The following algorithm
Count the number of primitive operations (evaluating an expression, indexing into an array). What is the time complexity of this algorithm in big-O notation?
for all i = n down to 1 do
for all j = n down to i do
print A[i] A[j]
end for
end for
Answer:
| statement | # primitive operations |
|---|---|
| for all i = n down to 1 do | \( n+(n+1) \) |
| for all j = n down to i do | \( 3+5+\cdots+(2n+1) = n(n+2) \) |
| print A[i] A[j] | \( (1+2+\cdots+n)\cdot 2 = n(n+1) \) |
| end for | |
| end for |
This totals to \( 2n^2+5n+1 \), which is \( O(n^2) \)
Develop an algorithm to determine
if a character array of length n
encodes a palindrome —
that is, it reads the same forward and backward.
For example, racecar
is a palindrome.
Write the algorithm in pseudocode.
Analyse the time complexity of your algorithm.

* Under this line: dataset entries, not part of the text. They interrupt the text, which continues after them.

r2SCAN run on TiCoIrAl (space group F4̄3m) finished: unscreened Drude plasma energy = 3.25 eV, energy of the lowest plasmon mode = 19.65 eV, fraction of incident sunlight absorbed by an opaque specimen = 53 %, T_vis of a 10 nm film = 25 %, average interband dielectric loss factor ε″ over the 800–2500 nm band = 16
r2SCAN run on Y₂PdZn (space group P2₁/m) finished: unscreened Drude plasma energy = 3.23 eV, lowest principal unscreened plasma frequency = 2.67 eV, energy of the lowest plasmon mode = 12.40 eV, −ε1/ε2 at 633 nm = 0.62, fraction of incident sunlight absorbed by an opaque specimen = 38 %, T_vis of a 10 nm film = 39 %
r2SCAN run on BaIn₄Ge₂ (space group P4₂/mnm) finished: unscreened Drude plasma energy = 4.20 eV, lowest principal unscreened plasma frequency = 3.64 eV, energy of the lowest plasmon mode = 11.24 eV, −ε1/ε2 at 633 nm = 0.81, fraction of incident sunlight absorbed by an opaque specimen = 26 %, T_vis of a 10 nm film = 15 %
r2SCAN run on SrPt₃In₃ (space group P6₃/m) finished: unscreened Drude plasma energy = 3.16 eV, lowest principal unscreened plasma frequency = 2.08 eV, energy of the lowest plasmon mode = 10.79 eV, −ε1/ε2 at 633 nm = 0.45, fraction of incident sunlight absorbed by an opaque specimen = 39 %, T_vis of a 10 nm film = 32 %
r2SCAN run on Hf4Ru2In5 (space group P2/m) finished: unscreened Drude plasma energy = 3.31 eV, lowest principal unscreened plasma frequency = 2.59 eV, energy of the lowest plasmon mode = 13.61 eV, −ε1/ε2 at 633 nm = 0.00, fraction of incident sunlight absorbed by an opaque specimen = 42 %, T_vis of a 10 nm film = 22 %
r2SCAN run on Sc₂Ir₁₂P₇ (space group P6̄) finished: unscreened Drude plasma energy = 2.11 eV, lowest principal unscreened plasma frequency = 1.73 eV, energy of the lowest plasmon mode = 23.05 eV, fraction of incident sunlight absorbed by an opaque specimen = 51 %, T_vis of a 10 nm film = 24 %, hyperbolic spectral bandwidth Δ(ħω) = 0.00 eV
r2SCAN run on Y₃Au₂Zn (space group P4/mmm) finished: unscreened Drude plasma energy = 4.44 eV, lowest principal unscreened plasma frequency = 4.25 eV, energy of the lowest plasmon mode = 12.32 eV, −ε1/ε2 at 633 nm = 0.21, fraction of incident sunlight absorbed by an opaque specimen = 41 %, T_vis of a 10 nm film = 39 %
r2SCAN run on NbPd₅Zn₄ (space group P4/mmm) finished: unscreened Drude plasma energy = 5.55 eV, lowest principal unscreened plasma frequency = 5.45 eV, −ε1/ε2 at 633 nm = 0.63, fraction of incident sunlight absorbed by an opaque specimen = 34 %, T_vis of a 10 nm film = 30 %, hyperbolic spectral bandwidth Δ(ħω) = 0.00 eV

Implement your algorithm in C. Your program should accept a single command line argument, and check whether it is a palindrome. Examples of the program executing are
./palindrome racecar yes ./palindrome reviewer no
Hint:
You may use the standard library function strlen(3),
which has prototype size_t strlen(char *),
is defined in <string.h>,
and which computes the length of a string
(without counting its terminating '\0'-character).
Answer:
isPalindrome(A):
Input array A[0..n-1] of chars
Output true if A palindrome, false otherwise
i = 0; j = n-1
while i < j do
if A[i] ≠ A[j] then
return false
end if
i = i + 1; j = j - 1
end while
return true
Time complexity analysis: There are at most \( \lfloor n/2 \rfloor \) iterations of the loop, and the operations inside the loop are \( O(1) \). Hence, this algorithm takes \( O(n) \) time.